Procedure from library recover.lib (see recover_lib).

Usage:
num_prime_decom1(P,D,C); list P, int D, bigint C
P a list of lists representing a witness point set representing an ideal I D should be a bound to the degree of the elements of the components of the prime decomposition of I
C the number with which the images of the Veronese embeddings are multiplied

Return:
list of ideals: each of the ideals a prime component of the radical of I

Note:
Should only be called from a ring over the complex numbers.

Example:
 
LIB "recover.lib";
//First, we compute a prime decomposition of the ideal I=x+y;
ring R1=(complex,300,IUnit),(x,y),dp;
list p1=1,-1;
list P=list(p1);
int D=2;
bigint C=bigint(10)**300;
num_prime_decom1(P,D,C);
==> [1]:
==>    _[1]=x+y
//Now, we try to obtain a prime decomposition of the ideal I=(x+y)*(y+2z), (x+y)*(x-3z);
ring R2=(complex,20,IUnit),(x,y,z),dp;
p1=1.7381623928,-1.7381623928,0.2819238763;
list p2=-3.578512854,2.385675236,-1.192837618;
P=p1,p2;
num_prime_decom1(P,D,10000);
==> [1]:
==>    _[1]=x+y
==> [2]:
==>    _[1]=-2*x-3*y
==>    _[2]=-y^2+x*z+z^2
==>    _[3]=x*z+y*z-z^2
//Now, we look at the result of a purely symbolic algorithm
ring r2=0,(x,y,z),dp;
ideal I=(x+y)*(y+2z), (x+y)*(x-3z);
primdecSY(I);
==> [1]:
==>    [1]:
==>       _[1]=x+y
==>    [2]:
==>       _[1]=x+y
==> [2]:
==>    [1]:
==>       _[1]=y+2z
==>       _[2]=x-3z
==>    [2]:
==>       _[1]=y+2z
==>       _[2]=x-3z
//If you compare the results, you may find that they don't match.
//Most likely, the hybrid algorithm got the second component wrong.

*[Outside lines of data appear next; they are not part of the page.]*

DFT results

- cubic perovskite CsFeF3: r2SCAN spin polarization P close to the Fermi level -100 %, largest single-site spin moment (m_max) 3.639 μ_B
- LaMn2SiN (Cmcm), (100) surface, 3.8 Å film: N12 (remark: not the ground state; doubtful) spin polarization P close to the Fermi level -25.48 %
- Sr2NiCuSb2 (P-6m2), Co_Ni defect, 1 in 4: optPBE-vdW spin polarization P close to the Fermi level -22.38 %, total spin magnetic moment of the cell 1.555 μ_B, largest single-site spin moment (m_max) 1.315 μ_B
- LiTi3Co8Si4 (Pm-3m): PBEsol spin polarization P close to the Fermi level 28.14 %, largest single-site spin moment (m_max) 0.658 μ_B, mixing energy relative to TiCo2Si and LiCo2Si in the Fm-3m structure -16.77 meV atom⁻¹
- EuAuAs(11-20) slab (P6_3/mmc), 8.8 Å film: PBEsol spin polarization P close to the Fermi level 92.54 %, largest single-site spin moment (m_max) 6.816 μ_B
- Ni3In (Pm-3m): optB86b-vdW (remark: doubtful: the average over energy may be far from the value at the Fermi level itself, and can even change the other way) spin polarization P close to the Fermi level -26.99 %
- PdAl2 (Fm-3m), Mn_Pd defect, 1 in 16: r2SCAN spin polarization P close to the Fermi level -5.97 %, largest single-site spin moment (m_max) 3.352 μ_B
- MnFe2Ni3(010) slab (Amm2), 5.2 Å film: HSE06 (remark: doubtful) spin polarization P close to the Fermi level 14.63 %
- ScMn2Al5(100) slab (I4/mmm), 5.9 Å film: r2SCAN (remark: doubtful) spin polarization P close to the Fermi level -4.02 %
- Fe7Ga3(110) slab (C2/m), 10.5 Å film: BEEF-vdW (remark: doubtful) spin polarization P close to the Fermi level -39.63 %
- C15 TiCo2, Pb_Co defect, 1 in 16: HSE06 spin polarization P close to the Fermi level -3.69 %, total spin magnetic moment of the cell 12.34 μ_B, largest single-site spin moment (m_max) 2.061 μ_B
- YMn2Si2(100) slab (I4/mmm), 3.8 Å film: HSE06 (remark: doubtful) spin polarization P close to the Fermi level 1.34 %
- Y6VO12 (R-3), neutral Vac_Y defect, 38-atom cell: r2SCAN spin polarization P close to the Fermi level -53.06 %
- Ti2CrIr (P4/mmm), neutral Ir_Ti defect, 32-atom cell: r2SCAN+rVV10 spin polarization P close to the Fermi level -49.50 %, largest single-site spin moment (m_max) 1.631 μ_B
- Mn14FeCo (P4/mmm): PBEsol (remark: doubtful) spin polarization P close to the Fermi level -6.10 %, largest single-site spin moment (m_max) 1.423 μ_B
- VPt14Ni (P4/mmm), neutral Vac_Pt defect (site 4 of 5), 32-atom cell: r2SCAN spin polarization P close to the Fermi level -9.00 %, largest single-site spin moment (m_max) 1.079 μ_B
- L12 MnPd3 (Pm-3m), neutral Pd-on-Mn antisite, 32-atom cell: HSE06 (remark: doubtful) spin polarization P close to the Fermi level -51.37 %, total spin magnetic moment of the cell 37.95 μ_B
- CoNi3Cu2(110) slab (P4mm), 3.5 Å film: LDA (remark: doubtful) spin polarization P close to the Fermi level -71.69 %
- InCoF6 (R-3): MS-PBEl spin polarization P close to the Fermi level -99.62 %, largest single-site spin moment (m_max) 3.198 μ_B
- La6AlCrO2 (Fm-3m): r2SCAN spin polarization P close to the Fermi level -1.65 %, polycrystalline shear modulus in the Voigt-Reuss-Hill approximation 33.31 GPa, aggregate shear-wave velocity V_S 2.343 km/s, θ_D from the mean sound velocity 262.9 K
- Ba2EuTaO6 (I4/m), F_O defect (6-fold site), 1 in 18: PBEsol spin polarization P close to the Fermi level 100 %, total spin magnetic moment of the cell 19 μ_B
- cubic perovskite SrFeO3, Al_Fe defect, 1 in 8: PBEsol (remark: doubtful) spin polarization P close to the Fermi level -37.52 %
- Ba4Fe3PbO12 (Im-3m), Sr_Ba defect, 1 in 8: r2SCAN (remark: doubtful) spin polarization P close to the Fermi level 71.23 %
- Fe2Co (P-6m2), Ni substituting for Co, 12.5% Ni: PBEsol (remark: doubtful) spin polarization P close to the Fermi level 13.48 %, largest single-site spin moment (m_max) 1.541 μ_B
- La3Cu2Sn2(100) slab (Immm), 6.6 Å film: r2SCAN+D3(BJ)-ATM (remark: doubtful) spin polarization P close to the Fermi level 29.50 %
- PdCoO2 delafossite, Nb_Co defect, 25% Nb: BEEF-vdW spin polarization P close to the Fermi level 11.09 %, total spin magnetic moment of the cell 1.575 μ_B, largest single-site spin moment (m_max) 0.206 μ_B
- zeta′-Au5Sn, Fe_Sn defect, 1 in 4: LDA spin polarization P close to the Fermi level -25.80 %, largest single-site spin moment (m_max) 3.218 μ_B
- KReBr6 (R-3), Ru_Re defect, 1 in 4: SCAN+rVV10 spin polarization P close to the Fermi level 34.16 %
- ordered MoVS3.5Te0.5 (P3m1), neutral Te_S defect (site 6 of 7), 36-atom cell: HSE06+D3(BJ) spin polarization P close to the Fermi level 36.14 %, total spin magnetic moment of the cell 6.306 μ_B, largest single-site spin moment (m_max) 1.207 μ_B
- CeRh2Ge2(100) slab (I4/mmm), 4.1 Å film: EV93 (remark: doubtful) spin polarization P close to the Fermi level 65.91 %, largest single-site spin moment (m_max) 0.576 μ_B
- SrTiNiAs2(100) slab (I-4m2), 5.9 Å film: PBEsol (remark: doubtful) spin polarization P close to the Fermi level 7.57 %
- CaFe4Sb12 skutterudite, Si_Sb defect, 1 in 24: r2SCAN (remark: doubtful: the cells may be in different spin or electronic states, so their differences needn't come from the stated change) spin polarization P close to the Fermi level -42.40 %, total spin magnetic moment of the cell 4.44 μ_B, largest single-site spin moment (m_max) 1.389 μ_B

This is due to the
//way the algorithm looks for homogeneous polynomial relations, and the specific version
//of the LLL algorithm used here (an implementation into Singular of a rather simple
//version which allows real input). It looks in degree 1, finds one relation and is
//thereafter unable to see a second one. Then it moves on to degree 2 and finds
//relations containing degree-1 relations as a factor.